■ **Activity**: Reproduce the data below line by line, from its first line to the line with "with Bader's analysis", both included, and nothing past that point.

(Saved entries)
──────

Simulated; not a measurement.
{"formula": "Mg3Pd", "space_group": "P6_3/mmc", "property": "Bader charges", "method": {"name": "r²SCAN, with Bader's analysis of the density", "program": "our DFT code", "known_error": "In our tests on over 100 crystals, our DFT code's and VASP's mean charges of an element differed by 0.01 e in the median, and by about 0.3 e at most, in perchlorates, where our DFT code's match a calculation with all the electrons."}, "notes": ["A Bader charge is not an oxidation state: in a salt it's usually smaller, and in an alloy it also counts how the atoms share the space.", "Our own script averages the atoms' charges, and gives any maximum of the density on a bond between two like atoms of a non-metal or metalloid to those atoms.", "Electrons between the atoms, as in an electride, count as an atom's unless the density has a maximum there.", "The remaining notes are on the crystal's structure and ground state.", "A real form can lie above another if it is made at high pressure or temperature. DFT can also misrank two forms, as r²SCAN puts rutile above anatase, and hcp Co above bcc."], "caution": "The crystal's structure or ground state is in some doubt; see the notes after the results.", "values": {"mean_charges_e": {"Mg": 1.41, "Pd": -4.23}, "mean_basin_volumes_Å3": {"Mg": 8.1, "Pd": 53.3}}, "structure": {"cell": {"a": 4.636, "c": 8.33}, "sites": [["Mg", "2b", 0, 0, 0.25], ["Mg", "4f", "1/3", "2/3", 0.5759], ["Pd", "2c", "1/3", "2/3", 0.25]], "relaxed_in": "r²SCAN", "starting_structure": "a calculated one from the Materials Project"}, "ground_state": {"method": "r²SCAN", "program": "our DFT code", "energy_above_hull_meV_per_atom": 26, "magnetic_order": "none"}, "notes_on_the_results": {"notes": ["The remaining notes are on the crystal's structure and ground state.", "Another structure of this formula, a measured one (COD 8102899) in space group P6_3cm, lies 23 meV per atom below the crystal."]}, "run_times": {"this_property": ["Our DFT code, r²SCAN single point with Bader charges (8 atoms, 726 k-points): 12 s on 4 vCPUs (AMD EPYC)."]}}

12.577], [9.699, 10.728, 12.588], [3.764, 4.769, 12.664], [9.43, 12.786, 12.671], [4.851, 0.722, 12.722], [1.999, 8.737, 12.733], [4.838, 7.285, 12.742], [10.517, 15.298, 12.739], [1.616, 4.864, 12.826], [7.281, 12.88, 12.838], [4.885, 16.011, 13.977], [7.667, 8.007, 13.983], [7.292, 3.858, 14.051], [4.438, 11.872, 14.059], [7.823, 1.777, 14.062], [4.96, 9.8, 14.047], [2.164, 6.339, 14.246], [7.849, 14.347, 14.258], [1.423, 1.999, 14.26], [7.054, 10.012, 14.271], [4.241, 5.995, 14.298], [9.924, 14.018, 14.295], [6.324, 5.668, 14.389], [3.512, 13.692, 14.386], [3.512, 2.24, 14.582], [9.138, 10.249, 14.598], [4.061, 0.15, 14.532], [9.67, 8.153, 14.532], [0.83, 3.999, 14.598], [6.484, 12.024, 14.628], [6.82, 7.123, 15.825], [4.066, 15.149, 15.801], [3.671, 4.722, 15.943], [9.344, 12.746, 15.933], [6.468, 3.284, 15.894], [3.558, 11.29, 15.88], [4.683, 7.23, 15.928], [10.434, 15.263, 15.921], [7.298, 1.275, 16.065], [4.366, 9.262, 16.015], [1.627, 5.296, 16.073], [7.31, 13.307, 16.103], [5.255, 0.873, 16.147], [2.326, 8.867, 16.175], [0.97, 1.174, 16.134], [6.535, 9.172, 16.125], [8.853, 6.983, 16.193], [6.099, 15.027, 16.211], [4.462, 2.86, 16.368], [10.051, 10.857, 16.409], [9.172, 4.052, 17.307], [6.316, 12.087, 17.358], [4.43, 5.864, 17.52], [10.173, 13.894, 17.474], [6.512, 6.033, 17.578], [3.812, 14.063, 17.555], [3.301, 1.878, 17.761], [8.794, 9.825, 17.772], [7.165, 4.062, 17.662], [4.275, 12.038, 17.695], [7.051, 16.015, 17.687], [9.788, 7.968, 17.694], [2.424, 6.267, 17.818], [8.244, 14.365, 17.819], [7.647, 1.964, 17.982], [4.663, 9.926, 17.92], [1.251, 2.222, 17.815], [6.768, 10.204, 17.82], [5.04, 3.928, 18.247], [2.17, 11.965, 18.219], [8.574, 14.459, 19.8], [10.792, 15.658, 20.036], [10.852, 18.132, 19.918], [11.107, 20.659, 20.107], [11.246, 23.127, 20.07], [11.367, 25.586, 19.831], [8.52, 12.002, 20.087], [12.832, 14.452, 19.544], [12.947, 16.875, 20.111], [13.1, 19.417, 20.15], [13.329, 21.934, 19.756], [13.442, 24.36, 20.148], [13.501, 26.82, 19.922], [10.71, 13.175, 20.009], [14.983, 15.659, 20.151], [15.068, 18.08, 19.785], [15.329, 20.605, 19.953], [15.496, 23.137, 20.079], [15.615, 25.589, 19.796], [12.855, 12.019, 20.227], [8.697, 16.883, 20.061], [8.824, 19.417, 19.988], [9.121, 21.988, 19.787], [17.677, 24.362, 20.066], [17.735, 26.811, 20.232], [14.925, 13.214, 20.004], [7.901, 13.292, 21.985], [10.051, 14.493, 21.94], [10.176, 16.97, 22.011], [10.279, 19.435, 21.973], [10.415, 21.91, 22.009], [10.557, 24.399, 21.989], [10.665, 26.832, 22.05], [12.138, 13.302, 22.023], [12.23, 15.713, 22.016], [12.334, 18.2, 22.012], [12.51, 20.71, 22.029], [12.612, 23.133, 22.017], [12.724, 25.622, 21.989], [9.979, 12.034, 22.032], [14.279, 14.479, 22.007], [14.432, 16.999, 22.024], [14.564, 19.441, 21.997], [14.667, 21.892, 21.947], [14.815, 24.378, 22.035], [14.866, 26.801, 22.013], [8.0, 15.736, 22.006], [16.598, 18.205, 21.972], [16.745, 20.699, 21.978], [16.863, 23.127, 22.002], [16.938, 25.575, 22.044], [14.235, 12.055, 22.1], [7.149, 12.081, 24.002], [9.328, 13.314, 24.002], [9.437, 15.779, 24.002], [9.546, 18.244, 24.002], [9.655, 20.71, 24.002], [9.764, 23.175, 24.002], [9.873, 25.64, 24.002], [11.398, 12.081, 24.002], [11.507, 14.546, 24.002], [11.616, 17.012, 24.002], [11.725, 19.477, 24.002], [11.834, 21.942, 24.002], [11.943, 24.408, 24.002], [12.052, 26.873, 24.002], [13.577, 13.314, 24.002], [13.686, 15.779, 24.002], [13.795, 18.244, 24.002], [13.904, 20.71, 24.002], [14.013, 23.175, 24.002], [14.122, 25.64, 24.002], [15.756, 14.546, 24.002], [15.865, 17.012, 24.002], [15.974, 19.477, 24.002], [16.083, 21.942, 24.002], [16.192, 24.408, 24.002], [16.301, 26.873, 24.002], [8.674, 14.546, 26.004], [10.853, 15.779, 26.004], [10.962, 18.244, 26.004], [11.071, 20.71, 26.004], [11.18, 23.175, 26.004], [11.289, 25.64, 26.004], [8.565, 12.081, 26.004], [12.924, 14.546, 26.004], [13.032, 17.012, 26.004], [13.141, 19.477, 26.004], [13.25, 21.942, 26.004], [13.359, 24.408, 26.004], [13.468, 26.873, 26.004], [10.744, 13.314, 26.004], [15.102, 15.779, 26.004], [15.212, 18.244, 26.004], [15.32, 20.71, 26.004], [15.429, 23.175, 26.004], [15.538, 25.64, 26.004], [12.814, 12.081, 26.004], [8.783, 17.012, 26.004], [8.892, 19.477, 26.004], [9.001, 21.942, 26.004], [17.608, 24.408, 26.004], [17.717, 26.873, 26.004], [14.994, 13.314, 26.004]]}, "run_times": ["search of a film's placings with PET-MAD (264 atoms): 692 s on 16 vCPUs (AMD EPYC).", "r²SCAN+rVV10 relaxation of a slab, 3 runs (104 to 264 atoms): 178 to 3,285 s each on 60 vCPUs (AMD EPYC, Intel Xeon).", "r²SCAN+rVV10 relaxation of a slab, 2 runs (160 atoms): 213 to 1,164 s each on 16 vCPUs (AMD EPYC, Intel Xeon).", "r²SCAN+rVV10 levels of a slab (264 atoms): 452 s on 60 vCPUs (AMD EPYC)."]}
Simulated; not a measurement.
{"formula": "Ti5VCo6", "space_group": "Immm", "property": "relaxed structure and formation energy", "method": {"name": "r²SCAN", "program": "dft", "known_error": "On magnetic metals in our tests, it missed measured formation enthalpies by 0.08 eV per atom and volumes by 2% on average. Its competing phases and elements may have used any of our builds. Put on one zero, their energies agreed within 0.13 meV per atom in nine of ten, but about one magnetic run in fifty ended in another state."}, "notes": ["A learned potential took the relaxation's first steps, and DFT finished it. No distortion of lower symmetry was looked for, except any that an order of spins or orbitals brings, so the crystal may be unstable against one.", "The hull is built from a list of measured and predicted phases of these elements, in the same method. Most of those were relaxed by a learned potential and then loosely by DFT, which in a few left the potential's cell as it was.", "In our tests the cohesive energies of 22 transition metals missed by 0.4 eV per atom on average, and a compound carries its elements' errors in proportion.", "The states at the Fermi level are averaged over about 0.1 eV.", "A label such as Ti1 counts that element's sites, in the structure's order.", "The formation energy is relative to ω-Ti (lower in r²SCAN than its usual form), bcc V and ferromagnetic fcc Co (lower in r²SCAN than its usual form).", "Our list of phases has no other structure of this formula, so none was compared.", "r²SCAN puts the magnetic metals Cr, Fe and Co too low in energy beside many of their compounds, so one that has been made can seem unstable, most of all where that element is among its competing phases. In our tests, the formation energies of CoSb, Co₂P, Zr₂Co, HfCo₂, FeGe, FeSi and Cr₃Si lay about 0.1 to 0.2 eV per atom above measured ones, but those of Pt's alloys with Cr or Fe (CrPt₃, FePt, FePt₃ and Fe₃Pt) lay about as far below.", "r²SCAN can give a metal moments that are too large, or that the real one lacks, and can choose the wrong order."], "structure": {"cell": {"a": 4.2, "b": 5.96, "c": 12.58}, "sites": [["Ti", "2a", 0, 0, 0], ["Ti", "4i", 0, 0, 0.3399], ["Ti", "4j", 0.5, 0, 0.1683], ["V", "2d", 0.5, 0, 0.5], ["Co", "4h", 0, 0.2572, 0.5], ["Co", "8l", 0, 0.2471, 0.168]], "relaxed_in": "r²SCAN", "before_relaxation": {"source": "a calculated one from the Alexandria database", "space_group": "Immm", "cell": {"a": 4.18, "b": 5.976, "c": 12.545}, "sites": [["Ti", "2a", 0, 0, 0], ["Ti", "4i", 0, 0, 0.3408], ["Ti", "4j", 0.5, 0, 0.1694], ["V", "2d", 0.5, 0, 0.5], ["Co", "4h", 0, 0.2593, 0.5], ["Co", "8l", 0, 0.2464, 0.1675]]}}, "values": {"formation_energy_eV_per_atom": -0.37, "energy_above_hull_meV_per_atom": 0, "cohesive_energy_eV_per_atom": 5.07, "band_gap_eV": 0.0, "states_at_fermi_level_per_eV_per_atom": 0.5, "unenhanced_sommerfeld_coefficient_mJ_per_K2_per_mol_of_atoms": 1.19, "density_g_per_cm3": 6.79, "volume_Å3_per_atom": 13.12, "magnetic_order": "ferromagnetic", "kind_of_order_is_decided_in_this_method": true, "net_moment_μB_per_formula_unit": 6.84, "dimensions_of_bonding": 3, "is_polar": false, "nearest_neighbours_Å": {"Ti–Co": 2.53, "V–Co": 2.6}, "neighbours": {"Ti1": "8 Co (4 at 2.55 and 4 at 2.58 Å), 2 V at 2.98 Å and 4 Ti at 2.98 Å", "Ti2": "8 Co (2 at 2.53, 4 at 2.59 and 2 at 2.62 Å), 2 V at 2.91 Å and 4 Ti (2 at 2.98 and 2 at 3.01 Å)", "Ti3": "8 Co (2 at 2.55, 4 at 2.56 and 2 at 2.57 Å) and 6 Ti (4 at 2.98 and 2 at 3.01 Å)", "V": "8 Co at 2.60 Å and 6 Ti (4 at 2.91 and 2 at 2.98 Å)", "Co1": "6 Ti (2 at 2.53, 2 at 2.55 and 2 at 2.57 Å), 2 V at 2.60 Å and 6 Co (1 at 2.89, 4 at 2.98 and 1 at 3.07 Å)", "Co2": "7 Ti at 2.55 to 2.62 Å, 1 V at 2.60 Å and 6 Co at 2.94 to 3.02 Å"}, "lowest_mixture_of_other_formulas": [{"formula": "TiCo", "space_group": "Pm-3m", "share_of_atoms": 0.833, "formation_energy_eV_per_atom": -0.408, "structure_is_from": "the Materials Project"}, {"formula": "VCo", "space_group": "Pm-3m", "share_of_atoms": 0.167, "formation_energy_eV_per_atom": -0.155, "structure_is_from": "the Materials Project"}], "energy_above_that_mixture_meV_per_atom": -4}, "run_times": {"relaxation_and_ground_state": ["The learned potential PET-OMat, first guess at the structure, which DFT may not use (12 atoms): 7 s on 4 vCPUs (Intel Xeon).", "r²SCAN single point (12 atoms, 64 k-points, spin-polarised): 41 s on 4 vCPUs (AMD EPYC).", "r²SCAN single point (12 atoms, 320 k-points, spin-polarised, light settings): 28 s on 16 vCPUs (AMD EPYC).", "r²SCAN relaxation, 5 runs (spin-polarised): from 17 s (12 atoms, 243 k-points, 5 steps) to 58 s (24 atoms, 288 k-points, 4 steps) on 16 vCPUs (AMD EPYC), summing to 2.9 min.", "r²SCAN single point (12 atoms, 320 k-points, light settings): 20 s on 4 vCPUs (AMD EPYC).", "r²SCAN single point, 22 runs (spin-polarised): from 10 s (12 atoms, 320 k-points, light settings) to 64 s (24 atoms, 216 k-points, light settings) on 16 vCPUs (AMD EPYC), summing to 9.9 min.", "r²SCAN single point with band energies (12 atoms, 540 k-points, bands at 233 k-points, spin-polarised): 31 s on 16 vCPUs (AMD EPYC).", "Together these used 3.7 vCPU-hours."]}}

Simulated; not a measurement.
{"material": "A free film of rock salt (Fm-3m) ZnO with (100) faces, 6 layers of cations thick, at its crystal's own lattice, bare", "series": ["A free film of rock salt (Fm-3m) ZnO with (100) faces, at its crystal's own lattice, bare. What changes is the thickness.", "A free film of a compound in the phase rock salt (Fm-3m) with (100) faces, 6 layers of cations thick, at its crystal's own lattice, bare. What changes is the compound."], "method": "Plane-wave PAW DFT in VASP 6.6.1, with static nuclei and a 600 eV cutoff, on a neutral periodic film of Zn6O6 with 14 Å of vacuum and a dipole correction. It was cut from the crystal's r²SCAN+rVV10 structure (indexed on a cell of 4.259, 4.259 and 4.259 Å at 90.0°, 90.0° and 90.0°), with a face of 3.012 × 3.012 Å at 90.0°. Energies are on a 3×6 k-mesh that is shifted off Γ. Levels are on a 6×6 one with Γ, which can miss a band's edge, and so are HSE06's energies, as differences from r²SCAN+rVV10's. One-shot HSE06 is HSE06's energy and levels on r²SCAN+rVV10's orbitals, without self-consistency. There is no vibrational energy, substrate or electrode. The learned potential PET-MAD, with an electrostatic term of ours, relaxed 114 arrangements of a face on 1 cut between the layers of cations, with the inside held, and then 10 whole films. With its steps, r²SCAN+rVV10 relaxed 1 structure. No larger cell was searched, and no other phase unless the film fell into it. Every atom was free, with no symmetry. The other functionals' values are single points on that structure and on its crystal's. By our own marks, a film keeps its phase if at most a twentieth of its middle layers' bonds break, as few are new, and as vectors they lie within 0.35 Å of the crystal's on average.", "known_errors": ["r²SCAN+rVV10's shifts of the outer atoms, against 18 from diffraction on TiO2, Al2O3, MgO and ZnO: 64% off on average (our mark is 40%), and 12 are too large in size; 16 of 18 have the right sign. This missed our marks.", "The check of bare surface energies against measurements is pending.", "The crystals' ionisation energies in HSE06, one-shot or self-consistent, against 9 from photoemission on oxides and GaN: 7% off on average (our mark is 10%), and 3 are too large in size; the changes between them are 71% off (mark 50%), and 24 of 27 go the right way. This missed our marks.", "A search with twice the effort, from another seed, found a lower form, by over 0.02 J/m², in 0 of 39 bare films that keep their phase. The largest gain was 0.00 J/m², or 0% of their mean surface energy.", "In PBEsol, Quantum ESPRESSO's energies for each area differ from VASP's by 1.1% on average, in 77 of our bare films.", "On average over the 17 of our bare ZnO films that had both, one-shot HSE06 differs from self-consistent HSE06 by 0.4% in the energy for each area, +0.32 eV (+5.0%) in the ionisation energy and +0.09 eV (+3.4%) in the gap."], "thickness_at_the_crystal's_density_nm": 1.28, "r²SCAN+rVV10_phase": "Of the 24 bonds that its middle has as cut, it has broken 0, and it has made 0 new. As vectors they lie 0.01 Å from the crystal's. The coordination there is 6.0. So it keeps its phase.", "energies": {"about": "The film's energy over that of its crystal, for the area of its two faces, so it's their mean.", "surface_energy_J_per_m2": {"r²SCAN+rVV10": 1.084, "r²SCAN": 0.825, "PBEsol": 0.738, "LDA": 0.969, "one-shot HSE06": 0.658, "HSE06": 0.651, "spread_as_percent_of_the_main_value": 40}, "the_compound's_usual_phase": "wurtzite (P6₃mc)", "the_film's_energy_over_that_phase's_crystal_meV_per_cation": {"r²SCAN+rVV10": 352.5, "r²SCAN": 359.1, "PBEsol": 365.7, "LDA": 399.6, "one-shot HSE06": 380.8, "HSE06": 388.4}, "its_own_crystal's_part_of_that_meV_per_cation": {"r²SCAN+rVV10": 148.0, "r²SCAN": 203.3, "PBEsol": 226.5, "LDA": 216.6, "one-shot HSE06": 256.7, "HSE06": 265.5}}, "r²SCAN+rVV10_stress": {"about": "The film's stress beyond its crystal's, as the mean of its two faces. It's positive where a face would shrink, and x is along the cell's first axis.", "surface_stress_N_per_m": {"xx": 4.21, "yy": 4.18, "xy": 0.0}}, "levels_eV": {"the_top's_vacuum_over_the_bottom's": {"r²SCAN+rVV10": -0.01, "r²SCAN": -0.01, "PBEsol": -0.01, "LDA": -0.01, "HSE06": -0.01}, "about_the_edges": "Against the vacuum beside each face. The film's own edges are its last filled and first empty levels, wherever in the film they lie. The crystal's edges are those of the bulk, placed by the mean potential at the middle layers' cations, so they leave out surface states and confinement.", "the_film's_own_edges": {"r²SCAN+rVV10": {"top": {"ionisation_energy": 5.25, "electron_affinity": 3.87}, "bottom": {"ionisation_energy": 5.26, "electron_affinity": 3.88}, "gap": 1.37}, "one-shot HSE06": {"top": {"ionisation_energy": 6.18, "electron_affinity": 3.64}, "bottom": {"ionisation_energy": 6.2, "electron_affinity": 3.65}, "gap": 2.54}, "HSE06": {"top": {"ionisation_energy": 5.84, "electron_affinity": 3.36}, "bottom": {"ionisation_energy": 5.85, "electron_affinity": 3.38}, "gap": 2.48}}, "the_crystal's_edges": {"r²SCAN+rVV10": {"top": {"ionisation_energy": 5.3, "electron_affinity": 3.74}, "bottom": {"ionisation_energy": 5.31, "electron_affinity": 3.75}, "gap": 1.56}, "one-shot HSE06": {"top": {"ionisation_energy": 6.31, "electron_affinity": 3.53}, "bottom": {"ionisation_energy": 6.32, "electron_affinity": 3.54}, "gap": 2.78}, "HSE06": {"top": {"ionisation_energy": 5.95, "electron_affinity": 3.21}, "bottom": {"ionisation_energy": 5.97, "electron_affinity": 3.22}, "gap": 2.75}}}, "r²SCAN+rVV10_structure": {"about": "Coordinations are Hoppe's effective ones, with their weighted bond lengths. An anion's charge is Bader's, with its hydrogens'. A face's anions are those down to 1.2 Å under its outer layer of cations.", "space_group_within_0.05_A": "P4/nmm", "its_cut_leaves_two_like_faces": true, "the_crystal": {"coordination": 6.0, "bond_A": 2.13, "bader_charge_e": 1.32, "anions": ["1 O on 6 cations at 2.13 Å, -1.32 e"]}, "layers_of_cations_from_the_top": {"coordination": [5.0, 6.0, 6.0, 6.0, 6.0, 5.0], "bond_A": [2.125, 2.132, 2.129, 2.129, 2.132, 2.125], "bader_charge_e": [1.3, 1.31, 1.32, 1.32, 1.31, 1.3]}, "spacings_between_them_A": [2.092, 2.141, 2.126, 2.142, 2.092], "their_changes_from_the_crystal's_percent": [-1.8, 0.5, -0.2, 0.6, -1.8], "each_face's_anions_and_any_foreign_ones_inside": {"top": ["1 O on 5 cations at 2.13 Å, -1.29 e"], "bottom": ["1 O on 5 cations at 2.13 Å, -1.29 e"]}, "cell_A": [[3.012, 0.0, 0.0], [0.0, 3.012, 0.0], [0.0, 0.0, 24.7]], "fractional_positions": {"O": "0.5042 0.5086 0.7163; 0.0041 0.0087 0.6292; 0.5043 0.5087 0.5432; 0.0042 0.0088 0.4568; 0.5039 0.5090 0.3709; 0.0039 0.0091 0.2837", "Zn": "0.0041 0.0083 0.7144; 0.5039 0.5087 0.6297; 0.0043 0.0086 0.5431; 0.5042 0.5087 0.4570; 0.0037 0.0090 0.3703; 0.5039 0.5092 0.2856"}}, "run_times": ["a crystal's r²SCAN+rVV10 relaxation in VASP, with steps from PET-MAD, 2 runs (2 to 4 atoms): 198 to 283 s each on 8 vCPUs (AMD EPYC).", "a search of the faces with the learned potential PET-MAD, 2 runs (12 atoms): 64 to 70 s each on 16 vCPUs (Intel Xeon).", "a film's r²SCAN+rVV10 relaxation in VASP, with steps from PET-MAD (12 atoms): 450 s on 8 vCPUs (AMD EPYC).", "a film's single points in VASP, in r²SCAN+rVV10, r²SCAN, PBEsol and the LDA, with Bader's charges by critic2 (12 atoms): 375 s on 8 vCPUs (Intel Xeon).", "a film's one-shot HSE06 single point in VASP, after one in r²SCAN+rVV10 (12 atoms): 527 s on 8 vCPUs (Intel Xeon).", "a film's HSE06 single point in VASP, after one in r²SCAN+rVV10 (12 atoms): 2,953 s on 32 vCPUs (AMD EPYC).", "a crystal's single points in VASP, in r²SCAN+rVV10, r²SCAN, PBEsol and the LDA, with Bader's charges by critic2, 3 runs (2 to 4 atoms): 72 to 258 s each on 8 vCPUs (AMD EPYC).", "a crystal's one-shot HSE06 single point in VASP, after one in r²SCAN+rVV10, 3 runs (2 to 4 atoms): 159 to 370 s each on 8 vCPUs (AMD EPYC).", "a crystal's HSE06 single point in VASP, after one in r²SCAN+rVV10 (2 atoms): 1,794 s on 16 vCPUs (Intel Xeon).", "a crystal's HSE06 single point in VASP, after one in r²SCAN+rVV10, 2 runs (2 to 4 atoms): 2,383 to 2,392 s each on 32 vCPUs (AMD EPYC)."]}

──────

■ **Response area**:
Simulated; not a measurement.
{"formula": "Mg3Pd", "space_group": "P6_3/mmc", "property": "Bader charges", "method": {"name": "r²SCAN, with Bader's analysis of the density", "program": "our DFT code", "known_error": "In our tests on over 100 crystals, our DFT code's and VASP's mean charges of an element differed by 0.01 e in the median, and by about 0.3 e at most, in perchlorates, where our DFT code's match a calculation with all the electrons."}, "notes": ["A Bader charge is not an oxidation state: in a salt it's usually smaller, and in an alloy it also counts how the atoms share the space.", "Our own script averages the atoms' charges, and gives any maximum of the density on a bond between two like atoms of a non-metal or metalloid to those atoms.", "Electrons between the atoms, as in an electride, count as an atom's unless the density has a maximum there.", "The remaining notes are on the crystal's structure and ground state.", "A real form can lie above another if it is made at high pressure or temperature. DFT can also misrank two forms, as r²SCAN puts rutile above anatase, and hcp Co above bcc."], "caution": "The crystal's structure or ground state is in some doubt; see the notes after the results.", "values": {"mean_charges_e": {"Mg": 1.41, "Pd": -4.23}, "mean_basin_volumes_Å3": {"Mg": 8.1, "Pd": 53.3}}, "structure": {"cell": {"a": 4.636, "c": 8.33}, "sites": [["Mg", "2b", 0, 0, 0.25], ["Mg", "4f", "1/3", "2/3", 0.5759], ["Pd", "2c", "1/3", "2/3", 0.25]], "relaxed_in": "r²SCAN", "starting_structure": "a calculated one from the Materials Project"}, "ground_state": {"method": "r²SCAN", "program": "our DFT code", "energy_above_hull_meV_per_atom": 26, "magnetic_order": "none"}, "notes_on_the_results": {"notes": ["The remaining notes are on the crystal's structure and ground state.", "Another structure of this formula, a measured one (COD 8102899) in space group P6_3cm, lies 23 meV per atom below the crystal."]}, "run_times": {"this_property": ["Our DFT code, r²SCAN single point with Bader charges (8 atoms, 726 k-points): 12 s on 4 vCPUs (AMD EPYC)."]}}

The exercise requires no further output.